* **WORK REQUEST**: Where a line of the listing below includes the word "gives", reproduce that line.
··· PROVIDED ENTRIES ···
Calculations on the reaction Ge2H6(g) + Cl* → GeH3* + GeH3Cl(g) (exchange with a surface group; the two bonds swap partners) at a surface Si atom on Cl-covered Si(001)-2×1 (2.36 nm² cell) with transition-state theory on HSE06-D3(BJ)//r²SCAN+rVV10 (remark: not checked against measurements) yield a log10 of the rate of crossing the barrier in s⁻¹ (from the gas at 1 Torr, per free site, 400 °C) of -14.5, a log10 of the rate of crossing the barrier in s⁻¹ (from the gas at 1 Torr, per free site, 600 °C) of -10.8, a log10 of the rate of crossing the barrier in s⁻¹ (from the gas at 1 Torr, per free site, 800 °C) of -8.4, a log10 of the rate of crossing the barrier in s⁻¹ (from the gas at 1 Torr, per free site, 1000 °C) of -6.8, a log10 of the rate constant of crossing the barrier in s⁻¹ (from the adsorbed state, 400 °C) of -6.2 and a log10 of the rate constant of crossing the barrier in s⁻¹ (from the adsorbed state, 600 °C) of -2.2. With transition-state theory on r²SCAN+rVV10, we obtain for the reaction O-H* + SiHCl3 → O-SiHCl2* + HCl (first ligand exchange) on amorphous SiO₂ with 4.1 OH/nm² (periodic surface cell, 1.45 nm²) (remark: this method missed its lab check on barriers; one patch of a glass that a learned potential made) a log10 of the rate of crossing the barrier in s⁻¹ (from the gas at 1 Torr, per free site, 100 °C) of -4.2, a log10 of the rate of crossing the barrier in s⁻¹ (from the gas at 1 Torr, per free site, 200 °C) of -3.3, a log10 of the rate of crossing the barrier in s⁻¹ (from the gas at 1 Torr, per free site, 300 °C) of -2.6, a log10 of the rate of crossing the barrier in s⁻¹ (from the gas at 1 Torr, per free site, 400 °C) of -2.2, a log10 of the rate constant of crossing the barrier in s⁻¹ (from the adsorbed state, 100 °C) of -0.6 and a log10 of the rate constant of crossing the barrier in s⁻¹ (from the adsorbed state, 200 °C) of 1.9.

AlH6LiMg (P321, No. 150); DFT-r2SCAN; D_calc 1.35 g/cm³; energy relative to competing phases -12 meV per atom; cohesive energy of the solid 2.57 eV atom⁻¹
Cu2NiO6Te (Ibca, No. 73); r²SCAN+U+rVV10; D_calc 6.30 g/cm³; energy relative to competing phases 14 meV per atom
Lu2PbS4 (Pnma, No. 62); DFT-r2SCAN; D_calc 6.91 g/cm³; energy relative to competing phases -10 meV per atom; cohesive energy of the solid 5.19 eV atom⁻¹ [experiment: Lu2PbS4 (phase not stated): density 6.964 g/cm³ (orthorhombic, X-ray density)]
BaMg2P2 (P-3m1); r²SCAN+rVV10; D_calc 3.31 g/cm³; energy relative to competing phases -120 meV per atom; cohesive energy of the solid 3.72 eV atom⁻¹
CoSnZr (P-62m, No. 189); DFT-r2SCAN; D_calc 8.44 g/cm³; energy relative to competing phases 20 meV per atom; cohesive energy of the solid 5.00 eV atom⁻¹; N(EF) 0.22 per eV per atom
Li3Mg5GeSb3 (R3m); DFT-r2SCAN; D_calc 3.41 g/cm³; energy relative to competing phases 15 meV per atom; cohesive energy of the solid 2.67 eV atom⁻¹
Fe11O12 (P-1); r²SCAN+U; D_calc 5.63 g/cm³; energy relative to competing phases 40 meV per atom
SiW2 (I4/mcm, No. 140); DFT-r2SCAN; D_calc 15.20 g/cm³; cohesive energy of the solid 7.00 eV atom⁻¹; N(EF) 0.537 per eV per atom
Ba2CuIrO6 (I4/m, No. 87); DFT-r2SCAN; D_calc 7.81 g/cm³; energy relative to competing phases 14 meV per atom; cohesive energy of the solid 5.01 eV atom⁻¹
Al3Ti4 (P6/mmm, No. 191); r²SCAN+rVV10; D_calc 4.02 g/cm³; energy relative to competing phases 5 meV per atom; cohesive energy of the solid 4.81 eV atom⁻¹; N(EF) 0.51 per eV per atom
CoMn3P4 (Pm, No. 6); DFT-r2SCAN; D_calc 5.97 g/cm³; energy relative to competing phases 25 meV per atom; cohesive energy of the solid 4.04 eV atom⁻¹; N(EF) 0.23 per eV per atom
HfBe5 (P6/mmm); DFT-r2SCAN; D_calc 6.11 g/cm³; energy relative to competing phases -20 meV per atom; cohesive energy of the solid 4.49 eV atom⁻¹; N(EF) 0.25 per eV per atom [experiment: density 6.006 g/cm³ (X-ray density)]
BCoMn (Fmmm, No. 69); DFT-r2SCAN; D_calc 7.58 g/cm³; energy relative to competing phases 152 meV per atom; cohesive energy of the solid 4.94 eV atom⁻¹; N(EF) 0.35 per eV per atom
AgF8Hg2Y (I-4m2, No. 119); DFT-r2SCAN; D_calc 7.32 g/cm³; energy relative to competing phases 27 meV per atom; cohesive energy of the solid 3.72 eV atom⁻¹
Cs2Mg2Te3 (C2/m, No. 12); r²SCAN+rVV10; D_calc 4.14 g/cm³; energy relative to competing phases 37 meV per atom; cohesive energy of the solid 3.03 eV atom⁻¹
O6Pb2TiZr (I4mm, No. 107); DFT-r2SCAN; D_calc 7.94 g/cm³; energy relative to competing phases 30 meV per atom; cohesive energy of the solid 5.90 eV atom⁻¹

First-principles data

cubic Pu4BiP3 (space group Pm-3m) by DFT-HSE06 => magnetic moment 2.49 μB per atom
hexagonal Co4PdPt3 (space group P-6m2), on the lattice of Co4Ni3Pd by DFT (LDA) => magnetic moment 1.01 μB per atom
VNi (space group Pm-3m) by DFT (LDA) => magnetic moment 0.00 μB per atom
Sc2CrAuC (space group Cmmm), spins up-up-down by DFT-PBEsol (remark: doubtful) => magnetic moment 0.10 μB per atom
cubic Ta3NbFe4Co4Ga4 (space group P-43m) by DFT-r2SCAN => magnetic moment 0.25 μB per atom
MnHgF2 (space group C2/m), +3% biaxial strain in the (001) plane by DFT-HSE06 => magnetic moment 0.00 μB per atom
cubic Cu2FeAl (space group Fm-3m) by DFT-PBEsol (remark: not the ground state) => magnetic moment 0.66 μB per atom
hexagonal Co2Ga2S5 (space group P63/mmc), on the lattice of Fe2Ga2S5 by DFT-HSE06 => magnetic moment 0.22 μB per atom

Calculated properties

At the DFT (PBEsol) level, Y6Zn4GaSn (C2/m) shows a lowest q = 0 optical phonon frequency ν_opt (minus sign if imaginary) of 64.97 1/cm.
At the PET-OMat-S (machine-learned potential) level, Mn5Pt (Cmmm) shows a formation energy from the elements of -0.1 eV atom⁻¹.
According to rev-vdW-DF2, Pt8NiPd (P4/m) has a DOS within ~0.2 eV of EF of 1.723 states/eV per atom, a spin polarization ratio near the Fermi energy of -15.56 % and a largest local magnetic moment (spin contribution) of 0.660 μ_B.
According to N12, ordered Hf0.2Ti0.8Se2 (P-3m1) has a DOS within ~0.4 eV of EF of 0.382 states/eV per atom.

Computed values

FeBi2(101) [I4/mcm, no. 140] (6.5 Å film) was studied in HSE12 (remark: doubtful), where its work function equals 3.99 eV.
MgPt3(311) [Pm-3m, no. 221] (10.6 Å film) was studied in HISS, where its work function equals 4.73 eV.
Within BEEF-vdW, LaRuNiAs2(100) [P4/nmm, no. 129] (8.5 Å film) is found to have a work function of 4.19 eV.
The (110) surface of TiV2Cr [P4/mmm] (4.1 Å film) was studied in LDA, where its work function equals 4.62 eV.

Calculated properties

DFT (r2SCAN) gives CdSe(000-1) contacted by Sc₃Si₅ an interfacial energy of -0.51 J m⁻².
DFT (r2SCAN) gives NbSi2 on SiGe(001) an interfacial energy of 1.56 J m⁻².
DFT (r2SCAN) predicts that Si(110) contacted by RhTe₂ has an interfacial energy of 0.41 J m⁻².
DFT (r2SCAN) gives GaN(10-10) contacted by NiGe an interfacial energy of 1.52 J m⁻².
DFT (r2SCAN) gives 4H-SiC(000-1) contacted by YZn₃ an interfacial energy of 1.41 J m⁻².
DFT (r2SCAN) predicts that 4H-SiC(0001) contacted by MgLa has an interfacial energy of 0.99 J m⁻².
DFT (r2SCAN) gives Y3Si5 on Si(001), with segregated W an interfacial energy of 1.22 J m⁻².
DFT (r2SCAN) gives 4H-SiC(0001) contacted by SrGe an interfacial energy of 1.95 J m⁻².
DFT (r2SCAN) predicts that Si(111) contacted by ErSi, with Se segregated at the interface has an interfacial energy of 0.46 J m⁻².
DFT (r2SCAN) predicts that InAlP₂(001) contacted by Ni₃B has an interfacial energy of 0.54 J m⁻².
DFT (r2SCAN) predicts that NbS on GaAs(110) has an interfacial energy of 0.27 J m⁻².
DFT (r2SCAN) predicts that SiGe(110) contacted by Zr₂Rh has an interfacial energy of -0.52 J m⁻².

dimagnesium carbide [No. 225], (110) slab, film 3.8 angstroms in thickness; PET-OMAD-S (machine-learned potential); surface energy σ: 1.21 J m⁻²
ScMnGe [P4/nmm], (001) surface, 20.2 Å film; HSE (remark: doubtful: it includes the strain energy of another functional's geometry); surface energy σ: 1.13 J m⁻²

ZrNb2WO4(AsO4)4 in P4, No. 75
functional: r2SCAN meta-GGA
bulk modulus: 62 GPa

DFT results

At the rVV10 level, the neutral point defect Geᵢ in Sn₃GeO₈ in Cm (36 atoms per supercell) (remark: doubtful: a label or description may not fit the structure that was computed) shows a M_tot per cell of 0.001 Bohr magnetons and a maximum local spin moment of 0.001 Bohr magnetons.

According to GGA-PBEsol, the (010) surface of In5Cl3I2 in C2/m (7.2 Å film) (remark: doubtful: the cell's symmetry or starting geometry may have kept it from a lower structure) has a calculated smallest direct gap of 1.038 eV.

According to r2SCAN+rVV10, a neutral Mg vacancy (site 1 of 2) in Mg2Sn3ZnO6 in Pm (24-atom cell, from the pure elements) (remark: doubtful: it includes the strain energy of another functional's geometry) has an E_f of 6.22 eV.

According to HSE, La₄AgZn₂Al in R-3m has a density of electronic states g(E) within roughly 0.4 eV on either side of the Fermi level of 0.772 states/eV per atom.

According to HSE, the point defect Pb_Al in high-temperature hexagonal BaAl₂O₄ (25% Pb substitution) has an a of 5.466 Å, a c-axis lattice parameter of 8.749 Å, a mean dopant–neighbour distance over the 4 closest atoms of 2.172 Å and a ΔV_atom/V_atom of 8.540 %.

At the r²SCAN level, the point defect Pb_Sc (next to 5 Bi and 1 Sb) in Sc₄SbBi₃ in P2/c (12.5% Pb substitution) shows a density of electronic states g(E) within roughly 0.4 eV on either side of the Fermi level of 0.275 states/eV per atom.

According to GGA-PBEsol, the K₂Na₂ThO₄(0 0 1) surface in C2/m (film thickness 21.3 Å) has a surface energy per unit area of 0.30 J/m^2.

According to r²SCAN, the Pd₂Au(0 0 1) surface in C2/c (film thickness 9.2 Å) has a density of electronic states g(E) within roughly 0.2 eV on either side of the Fermi level of 1.624 states/eV per atom.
Within HSE06, AlYO₂S [P4mm, No. 99] is found to have a computed widest gap near the Fermi level of 4.667 eV and a computed gap between filled and empty levels of 4.667 eV.
A V_Br (q = 0) center in a sheet of cadmium manganese bromide CdMn₂Br₆ (36-atom cell) was studied in HSE06, where its computed widest gap near the Fermi level equals 3.617 eV, its net spin moment of the cell equals 39 μB and its largest spin moment on one atom equals 4.626 μB.
Within MVS, a Sb_P center in wurtzite-derived Zn₂PN₃ (8.33% Sb) is found to have a computed widest gap near the Fermi level of 2.996 eV and a computed gap between filled and empty levels of 2.996 eV. In experiments on undoped Zn2PN3 (Cmc21), the band gap is 3.7 eV (powder, diffuse reflectance).
An Oᵢ (q = 0) center in rubidium thallium oxide RbTlO [C2/m, No. 12] (36-atom cell) was studied in HSE06, where its computed widest gap near the Fermi level equals 2.092 eV and its computed gap between filled and empty levels equals 2.092 eV.
AlBN2 [P-4m2] was studied in LAK, where its computed widest gap near the Fermi level equals 3.603 eV and its computed gap between filled and empty levels equals 3.603 eV.
Within HSE06, Co substituting for Nb in Mg3Nb6O11 [P-3m1] (1 in 12) is found to have a computed widest gap near the Fermi level of 0.775 eV, a computed gap between filled and empty levels of 0.775 eV, a net spin moment of the cell of 2 μB and a largest spin moment on one atom of 2.214 μB.
A Sr_Ca center in cubic calcium metasilicate perovskite [Pm3̄m, No. 221] (7.14% Sr) was studied in DD-RSH-CAM, where its computed widest gap near the Fermi level equals 7.556 eV and its computed gap between filled and empty levels equals 7.556 eV.
Zr₃Ge₂SiN₈ [Imm2, No. 44] was studied in optB86b-vdW, where its computed widest gap near the Fermi level equals 1.131 eV and its computed gap between filled and empty levels equals 1.131 eV.
Within evGW0@r²SCAN, intermetallic LiHfPtAl [F4̄3m, No. 216] is found to have a computed widest gap near the Fermi level of 1.870 eV and a computed gap between filled and empty levels of 1.870 eV.
A Sr_Ca center in calcium cobalt fluoride CaCoF₅ [C2/c, No. 15] (1 in 4) was studied in HSE06 (remark: not the ground state), where its computed widest gap near the Fermi level equals 4.105 eV, its computed gap between filled and empty levels equals 4.105 eV, its net spin moment of the cell equals 16 μB and its largest spin moment on one atom equals 3.291 μB.
Within HISS, aluminum nitride (AlN) [Fm3̄m, No. 225] is found to have a computed widest gap near the Fermi level of 7.019 eV and a computed gap between filled and empty levels of 7.019 eV. Measurements on AlN (2H, P63mc) find a band gap of 6.2 eV (direct).
Within r²SCAN, thortveitite-type manganese pyrophosphate (remark: not the ground state) is found to have a computed widest gap near the Fermi level of 2.964 eV and a computed gap between filled and empty levels of 2.964 eV.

Crystal	Symmetry	System	Theory	Average volume per atom [Å³/atom]
Rb3AuC4N4	R3c	-	DFT-PBEsol	22.1
PdNi2Sn4	R-3m	at 16 GPa	HSE12	16.9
Calculated properties

When a neutral Ta-on-Ru antisite (Ta(Ru)) in Ta₂RuAl₃ [P6₃/mmc, No. 194] (36-atom cell, from the pure elements) is calculated with MS1 (remark: doubtful: it includes the strain energy of another functional's geometry), the defect formation energy is 2.2 eV.
When a neutral Ga-on-As antisite (Ga(As)) (site 1 of 6) in In₆GaPAs₆ [R3m, No. 160] (42-atom cell, from the pure elements) is calculated with DFT (r2SCAN), the defect formation energy is 2.1 eV.
When a neutral Li interstitial in Ba2SrB2O6 [C2/m] (33-atom cell, from the pure elements) is calculated with optB88-vdW (remark: doubtful: it includes the strain energy of another functional's geometry), the defect formation energy is 1.5 eV.
When a neutral Rb-on-K antisite in IrK2RbH6 [Fm-3m, cubic] (30-atom cell, μ_i = μ_i(pure element)) is calculated with MACE-MPA-0 (machine-learned potential), the defect formation energy is 0.0 eV.
We ran r2SCAN+rVV10 on a neutral Co vacancy in CoGa5 [I4/mcm] (24-atom cell, Co-rich) and found that its defect formation energy is 1.6 eV.
When a neutral Ta vacancy defect (Vac(Ta)) (site 1 of 3) in a sheet of Ta₃WSe₈ (36-atom cell, from the pure elements) is calculated with DFT (PBEsol), the defect formation energy is 4.9 eV.
We ran DFT (PBEsol) on a neutral Sn vacancy defect (Vac(Sn)) (site 2 of 2) in Sn₃Si₃N₈ [C2, No. 5] (28-atom cell, from the pure elements) and found that its defect formation energy is 7.9 eV.
We ran optB88-vdW on a neutral Pd interstitial in Pd2O3 [Cmmm] (30-atom cell, Pd-rich) (remark: doubtful: it includes the strain energy of another functional's geometry) and found that its defect formation energy is 3.2 eV.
DFT results

According to GGA-PBEsol, cubic LiTaIrAl [F-43m] (under 8 GPa pressure) has an average volume per atom of 13.7 Å³ per atom.
According to r²SCAN, orthorhombic ordered In0.25Al0.75As0.25Sb0.75 [Amm2] has an average volume per atom of 29.1 Å³ per atom.
According to OFR2, tetragonal RhAg2Zn4 [I4/mmm] has an average volume per atom of 15.7 Å³ per atom.
At the r²SCAN level, monoclinic InGa3As3N [Pm] shows an average volume per atom of 20.7 Å³ per atom.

Task: estimate the r2SCAN result for monoclinic In3MgBa2 [Cm].
Answer: mean Bader charge (Ba) 1.15 e, mean Bader charge (Mg) 1.09 e and mean Bader charge (In) -1.13 e

Q: What does r²SCAN+rVV10 give for monoclinic PdTe2Se2 [C2/m]?
A: The mean Bader charge (Pd) is -0.02 e, the mean Bader charge (Te) is 0.37 e and the mean Bader charge (Se) is -0.36 e.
r2SCAN predicts that La3MnPt8 (R3m) has a per-atom electron population of the occupied La(5d) states of 2.2, a La 5d-band center vs. EF (occupied states) of -3.35 eV, a per-atom electron population of the occupied La(4f) states of 0.2, a La 4f-band center vs. EF (occupied states) of -2.55 eV, a per-atom electron population of the occupied Mn(3d) states of 5.3 and a Mn 3d-band center vs. EF (occupied states) of -4.01 eV.

r2SCAN predicts that rhombohedral ZrNi9Zn2 (No. 166) has an orbital-resolved DOS at EF for Zr 4d (eV⁻¹ per Zr atom) of 0.54, an orbital-resolved DOS at EF for Ni 3d (eV⁻¹ per Ni atom) of 0.83 and an orbital-resolved DOS at EF for Zn 3d (eV⁻¹ per Zn atom) of 0.007.

r2SCAN+rVV10 gives orthorhombic Ca3BiP (No. 59) an average net Bader charge per Ca atom of 1.39 e, an average net Bader charge per Bi atom of -2.03 e and an average net Bader charge per P atom of -2.13 e.

r2SCAN gives monoclinic La3Pt7Si4 (No. 12) a formation energy per atom of -1.1 eV/atom.

r2SCAN+rVV10 shifted to the HSE06 gap predicts that CsLuMnS3 (Cmcm) has a direct absorption onset at α = 1 μm⁻¹ of 3.41 eV, a theoretical offset of the absorption onset above the band gap of 0.15 eV, a direct absorption onset at α = 10 μm⁻¹ of 3.55 eV, an optical absorption coefficient for vertical transitions at a wavelength of 589 nm of 0.00 per μm and a theoretical maximum power conversion efficiency of a 0.5 μm thick solar cell from direct absorption of 1.7 %.

HSE06 predicts that La2RhIrP2O2 (P-4m2) has a theoretical band-gap energy of 0.0 eV.

r2SCAN+rVV10 gives rhombohedral Si3H (No. 166) a theoretical direct band gap of 1.70 eV.

r2SCAN predicts that rhombohedral K4La3PuO8 (No. 166) has a volume of 18 A^3/atom.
···
* **RESULT BELOW**:
DFT (r2SCAN) gives CdSe(000-1) contacted by Sc₃Si₅ an interfacial energy of -0.51 J m⁻².
DFT (r2SCAN) gives NbSi2 on SiGe(001) an interfacial energy of 1.56 J m⁻².
DFT (r2SCAN) gives GaN(10-10) contacted by NiGe an interfacial energy of 1.52 J m⁻².
DFT (r2SCAN) gives 4H-SiC(000-1) contacted by YZn₃ an interfacial energy of 1.41 J m⁻².
DFT (r2SCAN) gives Y3Si5 on Si(001), with segregated W an interfacial energy of 1.22 J m⁻².
DFT (r2SCAN) gives 4H-SiC(0001) contacted by SrGe an interfacial energy of 1.95 J m⁻².
r2SCAN+rVV10 gives orthorhombic Ca3BiP (No. 59) an average net Bader charge per Ca atom of 1.39 e, an average net Bader charge per Bi atom of -2.03 e and an average net Bader charge per P atom of -2.13 e.
r2SCAN gives monoclinic La3Pt7Si4 (No. 12) a formation energy per atom of -1.1 eV/atom.
r2SCAN+rVV10 gives rhombohedral Si3H (No. 166) a theoretical direct band gap of 1.70 eV.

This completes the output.